Work task — Only one span of the listing below should come back. It runs from the line with "O 6.847 8.988 15.038" through the line with "O 9.388 9.028 16.53", and each of its lines must be reproduced exactly.

----

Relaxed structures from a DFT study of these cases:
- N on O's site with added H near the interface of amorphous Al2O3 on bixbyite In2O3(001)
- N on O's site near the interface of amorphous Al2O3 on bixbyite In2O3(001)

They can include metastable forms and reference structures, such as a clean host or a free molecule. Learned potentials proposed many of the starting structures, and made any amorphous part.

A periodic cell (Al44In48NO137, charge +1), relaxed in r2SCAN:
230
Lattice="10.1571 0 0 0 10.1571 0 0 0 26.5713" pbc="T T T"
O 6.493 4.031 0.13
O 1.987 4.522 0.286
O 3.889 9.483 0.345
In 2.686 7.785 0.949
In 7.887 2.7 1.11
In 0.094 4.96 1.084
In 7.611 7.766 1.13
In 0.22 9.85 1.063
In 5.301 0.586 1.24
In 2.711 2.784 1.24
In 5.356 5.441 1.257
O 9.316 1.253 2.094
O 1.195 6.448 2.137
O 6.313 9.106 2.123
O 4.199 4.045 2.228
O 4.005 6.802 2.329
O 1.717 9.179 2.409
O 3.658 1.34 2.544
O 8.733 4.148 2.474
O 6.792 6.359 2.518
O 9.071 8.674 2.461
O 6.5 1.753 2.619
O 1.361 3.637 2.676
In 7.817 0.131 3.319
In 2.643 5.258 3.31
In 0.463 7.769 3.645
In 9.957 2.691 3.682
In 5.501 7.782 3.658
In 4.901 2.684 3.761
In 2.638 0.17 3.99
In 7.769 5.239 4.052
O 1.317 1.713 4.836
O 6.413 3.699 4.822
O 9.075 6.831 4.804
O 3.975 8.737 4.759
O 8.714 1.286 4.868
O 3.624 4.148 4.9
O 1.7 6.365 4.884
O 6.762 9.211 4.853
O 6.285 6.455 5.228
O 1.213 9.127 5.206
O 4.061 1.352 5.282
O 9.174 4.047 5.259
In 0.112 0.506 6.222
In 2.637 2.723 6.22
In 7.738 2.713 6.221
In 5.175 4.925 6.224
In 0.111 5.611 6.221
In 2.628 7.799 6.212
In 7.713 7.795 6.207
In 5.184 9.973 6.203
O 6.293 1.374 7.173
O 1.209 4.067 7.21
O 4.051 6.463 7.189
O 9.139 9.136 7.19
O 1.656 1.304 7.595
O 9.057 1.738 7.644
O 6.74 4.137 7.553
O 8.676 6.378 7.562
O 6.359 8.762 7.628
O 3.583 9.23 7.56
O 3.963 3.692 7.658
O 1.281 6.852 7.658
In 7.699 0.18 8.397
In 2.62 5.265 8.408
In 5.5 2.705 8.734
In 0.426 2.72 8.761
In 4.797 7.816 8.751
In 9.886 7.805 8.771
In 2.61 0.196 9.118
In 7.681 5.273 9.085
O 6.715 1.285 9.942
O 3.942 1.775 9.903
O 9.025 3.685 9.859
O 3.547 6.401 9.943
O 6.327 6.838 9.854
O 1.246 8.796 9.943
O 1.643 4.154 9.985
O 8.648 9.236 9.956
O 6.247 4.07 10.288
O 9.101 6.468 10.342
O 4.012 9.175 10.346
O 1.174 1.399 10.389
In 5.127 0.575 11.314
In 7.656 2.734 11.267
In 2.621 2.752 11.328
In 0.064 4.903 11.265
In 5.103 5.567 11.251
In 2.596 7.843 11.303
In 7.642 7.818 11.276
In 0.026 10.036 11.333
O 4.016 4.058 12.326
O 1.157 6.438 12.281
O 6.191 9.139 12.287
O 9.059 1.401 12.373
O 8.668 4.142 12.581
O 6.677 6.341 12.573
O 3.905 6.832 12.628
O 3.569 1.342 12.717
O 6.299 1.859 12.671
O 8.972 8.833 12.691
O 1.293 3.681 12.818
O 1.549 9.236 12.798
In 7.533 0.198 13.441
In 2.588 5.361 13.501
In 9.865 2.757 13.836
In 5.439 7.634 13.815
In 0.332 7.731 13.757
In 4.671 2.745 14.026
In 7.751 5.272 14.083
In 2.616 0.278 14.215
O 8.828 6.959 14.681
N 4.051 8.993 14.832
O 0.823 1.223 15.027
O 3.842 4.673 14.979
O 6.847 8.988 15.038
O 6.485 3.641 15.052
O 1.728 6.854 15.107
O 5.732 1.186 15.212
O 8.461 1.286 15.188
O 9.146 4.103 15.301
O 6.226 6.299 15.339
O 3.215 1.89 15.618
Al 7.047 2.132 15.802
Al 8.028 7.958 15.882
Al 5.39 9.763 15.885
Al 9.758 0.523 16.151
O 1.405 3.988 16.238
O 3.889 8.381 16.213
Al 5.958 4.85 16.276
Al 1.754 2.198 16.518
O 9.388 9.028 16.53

----

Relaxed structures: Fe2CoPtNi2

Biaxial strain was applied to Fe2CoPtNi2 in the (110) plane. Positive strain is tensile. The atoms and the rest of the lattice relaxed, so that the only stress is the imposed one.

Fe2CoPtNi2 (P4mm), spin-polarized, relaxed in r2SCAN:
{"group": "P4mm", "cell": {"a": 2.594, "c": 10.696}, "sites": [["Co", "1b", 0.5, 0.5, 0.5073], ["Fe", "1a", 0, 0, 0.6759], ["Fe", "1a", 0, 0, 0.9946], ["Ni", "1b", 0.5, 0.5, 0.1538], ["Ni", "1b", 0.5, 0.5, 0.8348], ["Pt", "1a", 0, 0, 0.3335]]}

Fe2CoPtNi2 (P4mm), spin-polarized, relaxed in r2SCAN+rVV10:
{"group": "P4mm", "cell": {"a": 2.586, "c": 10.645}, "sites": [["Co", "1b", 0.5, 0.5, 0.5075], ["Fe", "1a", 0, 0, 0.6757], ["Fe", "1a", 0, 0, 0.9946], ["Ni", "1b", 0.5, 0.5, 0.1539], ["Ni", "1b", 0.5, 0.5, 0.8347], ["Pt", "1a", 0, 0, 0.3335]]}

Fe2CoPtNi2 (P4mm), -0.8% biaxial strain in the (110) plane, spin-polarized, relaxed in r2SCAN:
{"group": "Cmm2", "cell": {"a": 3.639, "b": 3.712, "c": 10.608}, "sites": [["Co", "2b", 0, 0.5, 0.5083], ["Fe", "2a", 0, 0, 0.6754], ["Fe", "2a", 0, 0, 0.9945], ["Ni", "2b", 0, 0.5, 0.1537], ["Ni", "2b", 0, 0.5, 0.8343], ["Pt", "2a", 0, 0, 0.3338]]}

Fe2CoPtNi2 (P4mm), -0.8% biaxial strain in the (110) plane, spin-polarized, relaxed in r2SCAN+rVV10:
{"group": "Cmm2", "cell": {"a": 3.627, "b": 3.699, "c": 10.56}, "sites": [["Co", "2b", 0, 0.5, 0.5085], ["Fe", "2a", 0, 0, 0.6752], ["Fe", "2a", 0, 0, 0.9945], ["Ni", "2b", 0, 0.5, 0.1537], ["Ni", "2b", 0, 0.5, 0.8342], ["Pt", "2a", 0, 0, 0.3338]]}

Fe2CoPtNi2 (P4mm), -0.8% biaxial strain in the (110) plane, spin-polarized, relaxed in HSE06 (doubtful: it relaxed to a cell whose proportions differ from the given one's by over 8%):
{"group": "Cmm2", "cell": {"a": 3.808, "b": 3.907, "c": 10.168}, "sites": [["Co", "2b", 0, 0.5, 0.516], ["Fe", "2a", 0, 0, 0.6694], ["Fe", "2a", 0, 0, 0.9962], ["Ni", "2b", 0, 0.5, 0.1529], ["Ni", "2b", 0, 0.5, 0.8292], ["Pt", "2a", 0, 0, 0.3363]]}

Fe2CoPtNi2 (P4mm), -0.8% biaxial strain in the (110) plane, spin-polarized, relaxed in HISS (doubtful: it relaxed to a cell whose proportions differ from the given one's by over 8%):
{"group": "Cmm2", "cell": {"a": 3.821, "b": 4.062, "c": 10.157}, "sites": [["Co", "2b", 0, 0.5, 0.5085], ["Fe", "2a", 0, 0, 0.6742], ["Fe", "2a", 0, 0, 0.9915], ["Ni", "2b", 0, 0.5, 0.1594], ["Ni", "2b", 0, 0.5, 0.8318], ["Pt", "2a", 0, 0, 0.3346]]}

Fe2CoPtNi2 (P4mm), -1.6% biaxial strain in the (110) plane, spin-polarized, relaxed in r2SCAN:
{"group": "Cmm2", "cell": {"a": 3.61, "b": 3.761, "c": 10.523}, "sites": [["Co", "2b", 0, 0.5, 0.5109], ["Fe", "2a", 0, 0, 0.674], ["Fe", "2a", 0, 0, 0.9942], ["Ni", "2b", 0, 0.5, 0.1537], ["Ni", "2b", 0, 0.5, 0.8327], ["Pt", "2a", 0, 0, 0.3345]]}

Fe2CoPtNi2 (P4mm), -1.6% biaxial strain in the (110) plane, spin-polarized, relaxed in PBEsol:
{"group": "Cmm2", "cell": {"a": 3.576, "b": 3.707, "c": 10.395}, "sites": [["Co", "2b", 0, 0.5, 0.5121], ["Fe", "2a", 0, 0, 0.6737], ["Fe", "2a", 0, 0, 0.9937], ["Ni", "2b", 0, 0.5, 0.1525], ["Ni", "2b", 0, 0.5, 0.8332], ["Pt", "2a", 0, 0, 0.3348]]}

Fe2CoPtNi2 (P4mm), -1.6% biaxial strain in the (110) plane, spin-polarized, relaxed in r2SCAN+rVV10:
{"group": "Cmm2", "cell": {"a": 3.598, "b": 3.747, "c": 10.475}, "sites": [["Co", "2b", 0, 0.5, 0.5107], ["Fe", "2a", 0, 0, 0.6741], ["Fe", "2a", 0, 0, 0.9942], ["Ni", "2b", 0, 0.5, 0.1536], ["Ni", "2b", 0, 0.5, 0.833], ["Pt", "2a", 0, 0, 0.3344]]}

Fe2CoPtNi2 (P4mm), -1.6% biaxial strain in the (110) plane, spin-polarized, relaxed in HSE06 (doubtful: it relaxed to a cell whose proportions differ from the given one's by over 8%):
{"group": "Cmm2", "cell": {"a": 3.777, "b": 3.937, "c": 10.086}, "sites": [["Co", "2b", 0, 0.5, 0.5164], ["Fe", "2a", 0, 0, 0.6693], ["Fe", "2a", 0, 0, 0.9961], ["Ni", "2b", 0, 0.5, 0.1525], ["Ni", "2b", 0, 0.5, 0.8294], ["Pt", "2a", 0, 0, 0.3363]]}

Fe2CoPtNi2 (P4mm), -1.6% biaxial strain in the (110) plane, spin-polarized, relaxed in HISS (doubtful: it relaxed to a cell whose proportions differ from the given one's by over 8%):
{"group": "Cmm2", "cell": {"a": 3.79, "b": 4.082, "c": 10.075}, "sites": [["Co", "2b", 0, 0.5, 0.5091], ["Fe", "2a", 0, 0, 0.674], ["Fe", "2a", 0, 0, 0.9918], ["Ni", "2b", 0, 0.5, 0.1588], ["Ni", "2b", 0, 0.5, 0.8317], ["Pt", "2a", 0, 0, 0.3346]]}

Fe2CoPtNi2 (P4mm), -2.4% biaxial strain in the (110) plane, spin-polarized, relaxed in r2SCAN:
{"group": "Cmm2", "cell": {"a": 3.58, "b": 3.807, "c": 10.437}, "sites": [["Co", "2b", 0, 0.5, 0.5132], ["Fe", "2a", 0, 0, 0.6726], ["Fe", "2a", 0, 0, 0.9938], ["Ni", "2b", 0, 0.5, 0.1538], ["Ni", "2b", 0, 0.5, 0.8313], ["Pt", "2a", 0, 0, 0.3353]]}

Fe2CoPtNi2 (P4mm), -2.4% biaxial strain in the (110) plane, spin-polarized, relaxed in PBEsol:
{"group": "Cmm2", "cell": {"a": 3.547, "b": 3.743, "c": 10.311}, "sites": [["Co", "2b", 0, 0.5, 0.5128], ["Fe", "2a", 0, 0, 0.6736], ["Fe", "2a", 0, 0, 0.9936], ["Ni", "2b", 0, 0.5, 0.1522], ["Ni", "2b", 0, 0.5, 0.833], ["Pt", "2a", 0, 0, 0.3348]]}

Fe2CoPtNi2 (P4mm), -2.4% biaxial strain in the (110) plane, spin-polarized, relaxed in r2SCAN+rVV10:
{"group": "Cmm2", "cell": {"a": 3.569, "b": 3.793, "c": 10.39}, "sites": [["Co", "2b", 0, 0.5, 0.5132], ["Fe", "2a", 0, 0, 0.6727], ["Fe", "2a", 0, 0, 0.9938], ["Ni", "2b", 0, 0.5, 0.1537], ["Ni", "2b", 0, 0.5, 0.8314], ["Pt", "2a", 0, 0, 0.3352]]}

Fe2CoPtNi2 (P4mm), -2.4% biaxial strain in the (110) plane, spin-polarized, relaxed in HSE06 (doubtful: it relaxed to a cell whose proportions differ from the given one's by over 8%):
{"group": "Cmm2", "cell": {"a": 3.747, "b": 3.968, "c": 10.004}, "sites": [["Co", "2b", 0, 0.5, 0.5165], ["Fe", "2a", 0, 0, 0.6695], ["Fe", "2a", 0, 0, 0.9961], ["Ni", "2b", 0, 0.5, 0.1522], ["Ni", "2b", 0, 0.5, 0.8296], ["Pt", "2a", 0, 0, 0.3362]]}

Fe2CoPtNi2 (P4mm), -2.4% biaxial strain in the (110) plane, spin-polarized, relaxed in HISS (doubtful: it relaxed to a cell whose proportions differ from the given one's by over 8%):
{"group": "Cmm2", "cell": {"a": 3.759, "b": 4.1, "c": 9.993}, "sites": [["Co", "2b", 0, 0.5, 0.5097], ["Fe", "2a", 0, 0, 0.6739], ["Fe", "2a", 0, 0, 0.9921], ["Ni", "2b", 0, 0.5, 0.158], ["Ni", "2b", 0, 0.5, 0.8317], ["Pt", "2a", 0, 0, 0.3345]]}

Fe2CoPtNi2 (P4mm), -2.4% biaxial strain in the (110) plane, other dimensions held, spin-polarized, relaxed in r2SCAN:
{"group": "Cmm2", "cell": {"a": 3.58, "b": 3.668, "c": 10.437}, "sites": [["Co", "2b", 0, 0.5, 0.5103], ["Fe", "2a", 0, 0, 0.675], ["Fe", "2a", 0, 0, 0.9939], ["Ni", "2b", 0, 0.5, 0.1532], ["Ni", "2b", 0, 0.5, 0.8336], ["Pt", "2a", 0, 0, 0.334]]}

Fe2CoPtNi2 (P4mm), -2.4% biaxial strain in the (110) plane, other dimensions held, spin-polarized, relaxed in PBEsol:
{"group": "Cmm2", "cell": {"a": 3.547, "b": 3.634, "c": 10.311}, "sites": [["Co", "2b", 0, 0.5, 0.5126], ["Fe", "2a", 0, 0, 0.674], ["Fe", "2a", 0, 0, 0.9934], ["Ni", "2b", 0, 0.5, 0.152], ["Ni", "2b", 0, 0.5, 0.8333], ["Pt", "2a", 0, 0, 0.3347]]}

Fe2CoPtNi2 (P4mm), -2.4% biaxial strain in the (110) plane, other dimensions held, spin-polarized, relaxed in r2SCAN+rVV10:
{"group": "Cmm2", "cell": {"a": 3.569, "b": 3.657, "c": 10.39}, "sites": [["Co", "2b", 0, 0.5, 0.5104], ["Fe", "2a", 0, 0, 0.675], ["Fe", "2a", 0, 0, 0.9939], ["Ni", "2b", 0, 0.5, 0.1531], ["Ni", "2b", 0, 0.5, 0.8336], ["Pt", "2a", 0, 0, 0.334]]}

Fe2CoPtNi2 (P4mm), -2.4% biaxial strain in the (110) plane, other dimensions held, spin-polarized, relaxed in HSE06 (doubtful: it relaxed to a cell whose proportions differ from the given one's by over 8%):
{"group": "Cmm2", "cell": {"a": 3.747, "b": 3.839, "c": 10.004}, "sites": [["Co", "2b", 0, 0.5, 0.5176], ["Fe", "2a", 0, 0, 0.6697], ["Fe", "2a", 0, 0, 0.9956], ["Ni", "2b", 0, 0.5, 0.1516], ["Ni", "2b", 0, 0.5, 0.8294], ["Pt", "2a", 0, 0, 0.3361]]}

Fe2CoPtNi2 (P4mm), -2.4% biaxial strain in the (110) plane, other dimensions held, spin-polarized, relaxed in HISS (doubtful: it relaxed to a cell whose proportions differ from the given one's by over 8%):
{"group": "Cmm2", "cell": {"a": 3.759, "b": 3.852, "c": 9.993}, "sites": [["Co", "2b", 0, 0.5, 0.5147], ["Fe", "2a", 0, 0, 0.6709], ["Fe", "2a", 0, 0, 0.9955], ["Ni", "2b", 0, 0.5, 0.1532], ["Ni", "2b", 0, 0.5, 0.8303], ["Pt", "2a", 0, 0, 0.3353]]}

----

Solution to this problem —
O 6.847 8.988 15.038
O 6.485 3.641 15.052
O 1.728 6.854 15.107
O 5.732 1.186 15.212
O 8.461 1.286 15.188
O 9.146 4.103 15.301
O 6.226 6.299 15.339
O 3.215 1.89 15.618
Al 7.047 2.132 15.802
Al 8.028 7.958 15.882
Al 5.39 9.763 15.885
Al 9.758 0.523 16.151
O 1.405 3.988 16.238
O 3.889 8.381 16.213
Al 5.958 4.85 16.276
Al 1.754 2.198 16.518
O 9.388 9.028 16.53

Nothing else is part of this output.